* Your objective:
According to the text on the SME survey findings, what percentage of respondents reported an increase in online sales?

* Selected text:
But that too has challenges.

Over 50% of the brands surveyed have considered applying for the loan but, of those who already have, none has so far received approval. Many complain of long approval processes and waiting times as banks are overwhelmed with requests.

 

SME survey findings

  • 37% of respondents reported a drop in retail sales since the start of the outbreak, 26% a rise and another 26% no difference. Another 11% do not sell in retail
  • 68% reported an online sales increase, 11% a decrease and 16% no change. Another 5% don’t sell online
  • 16% were told by a retailer they faced delisting to prioritise high-volume products
  • 79% have considered accessing government aid
  • Only 16% are eligible for the £10k grant, while 21% are not because they work from home. A further 42% don’t qualify because they work in a shared office and 21% were unsure
  • Only 5% were extremely confident the councils would deliver grant money in a timely manner. A further 5% were very confident, 26% somewhat confident, 32% not so confident and 32% not at all confident
  • 53% have considered applying for the CBIL, 47% have not
  • None has yet been approved for aid

Source: The Grocer surveyed 20 SMEs via SurveyMonkey

 

Banks don’t change their spots

Eligibility criteria is also left to the discretion of banks, who have been criticised for demanding, in most cases, up to two years of business history, focusing on profitability rather than growth, and requesting personal guarantees from founders.

* Record extracts:
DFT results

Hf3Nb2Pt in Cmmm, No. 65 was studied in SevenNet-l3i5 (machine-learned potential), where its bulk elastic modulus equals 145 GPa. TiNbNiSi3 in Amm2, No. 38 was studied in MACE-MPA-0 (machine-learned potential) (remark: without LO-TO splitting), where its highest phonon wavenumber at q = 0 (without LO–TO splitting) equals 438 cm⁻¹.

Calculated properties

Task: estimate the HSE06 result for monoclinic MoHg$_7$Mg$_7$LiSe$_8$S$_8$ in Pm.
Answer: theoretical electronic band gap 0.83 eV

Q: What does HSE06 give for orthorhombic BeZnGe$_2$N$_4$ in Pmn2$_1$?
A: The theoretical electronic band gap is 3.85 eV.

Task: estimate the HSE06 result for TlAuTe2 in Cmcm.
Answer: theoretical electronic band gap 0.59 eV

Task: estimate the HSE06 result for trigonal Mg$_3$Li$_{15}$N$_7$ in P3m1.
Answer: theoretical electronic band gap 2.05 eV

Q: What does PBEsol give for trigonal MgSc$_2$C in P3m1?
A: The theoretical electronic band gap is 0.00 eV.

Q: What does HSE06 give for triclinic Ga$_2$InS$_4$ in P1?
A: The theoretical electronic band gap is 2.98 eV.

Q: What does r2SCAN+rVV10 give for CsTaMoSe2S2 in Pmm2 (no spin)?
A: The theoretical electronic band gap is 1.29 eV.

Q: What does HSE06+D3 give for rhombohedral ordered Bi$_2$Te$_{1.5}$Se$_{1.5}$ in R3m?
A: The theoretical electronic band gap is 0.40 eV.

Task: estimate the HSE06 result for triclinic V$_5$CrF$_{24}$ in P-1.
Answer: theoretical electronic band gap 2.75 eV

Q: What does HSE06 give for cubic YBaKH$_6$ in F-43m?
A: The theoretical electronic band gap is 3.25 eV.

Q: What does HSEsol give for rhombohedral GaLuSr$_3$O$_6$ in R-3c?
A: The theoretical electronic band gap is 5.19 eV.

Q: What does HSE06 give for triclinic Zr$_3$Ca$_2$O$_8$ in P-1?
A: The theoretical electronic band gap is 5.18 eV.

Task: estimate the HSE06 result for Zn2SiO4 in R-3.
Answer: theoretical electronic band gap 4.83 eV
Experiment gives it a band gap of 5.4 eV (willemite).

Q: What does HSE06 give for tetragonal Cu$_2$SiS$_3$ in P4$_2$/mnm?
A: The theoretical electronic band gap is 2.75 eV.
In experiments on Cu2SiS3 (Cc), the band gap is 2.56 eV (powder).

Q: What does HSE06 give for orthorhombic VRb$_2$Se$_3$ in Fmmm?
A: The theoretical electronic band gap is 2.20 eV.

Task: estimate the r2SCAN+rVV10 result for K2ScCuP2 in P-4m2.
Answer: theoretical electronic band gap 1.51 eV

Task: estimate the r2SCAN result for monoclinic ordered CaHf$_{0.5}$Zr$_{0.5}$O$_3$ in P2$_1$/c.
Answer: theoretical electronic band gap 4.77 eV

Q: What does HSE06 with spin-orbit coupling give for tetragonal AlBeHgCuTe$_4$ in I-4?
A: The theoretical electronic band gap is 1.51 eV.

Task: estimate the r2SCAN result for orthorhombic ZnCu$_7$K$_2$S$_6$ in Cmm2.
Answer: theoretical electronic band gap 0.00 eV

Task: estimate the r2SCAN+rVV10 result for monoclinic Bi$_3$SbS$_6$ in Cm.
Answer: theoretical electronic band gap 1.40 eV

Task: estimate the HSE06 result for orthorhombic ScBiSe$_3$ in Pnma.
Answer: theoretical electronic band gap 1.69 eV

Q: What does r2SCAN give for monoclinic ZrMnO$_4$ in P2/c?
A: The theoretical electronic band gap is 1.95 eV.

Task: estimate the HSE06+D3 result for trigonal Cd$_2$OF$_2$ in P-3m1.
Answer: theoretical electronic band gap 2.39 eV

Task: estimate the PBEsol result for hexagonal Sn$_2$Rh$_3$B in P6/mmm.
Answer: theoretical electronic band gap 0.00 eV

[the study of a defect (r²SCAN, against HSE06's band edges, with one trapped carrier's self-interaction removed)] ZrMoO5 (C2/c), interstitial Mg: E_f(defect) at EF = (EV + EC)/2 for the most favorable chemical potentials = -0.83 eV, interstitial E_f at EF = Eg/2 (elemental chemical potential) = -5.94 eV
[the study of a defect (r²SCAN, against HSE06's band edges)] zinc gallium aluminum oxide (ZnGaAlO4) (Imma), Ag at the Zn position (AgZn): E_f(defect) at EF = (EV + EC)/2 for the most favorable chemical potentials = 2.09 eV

* Exercise solution:
68%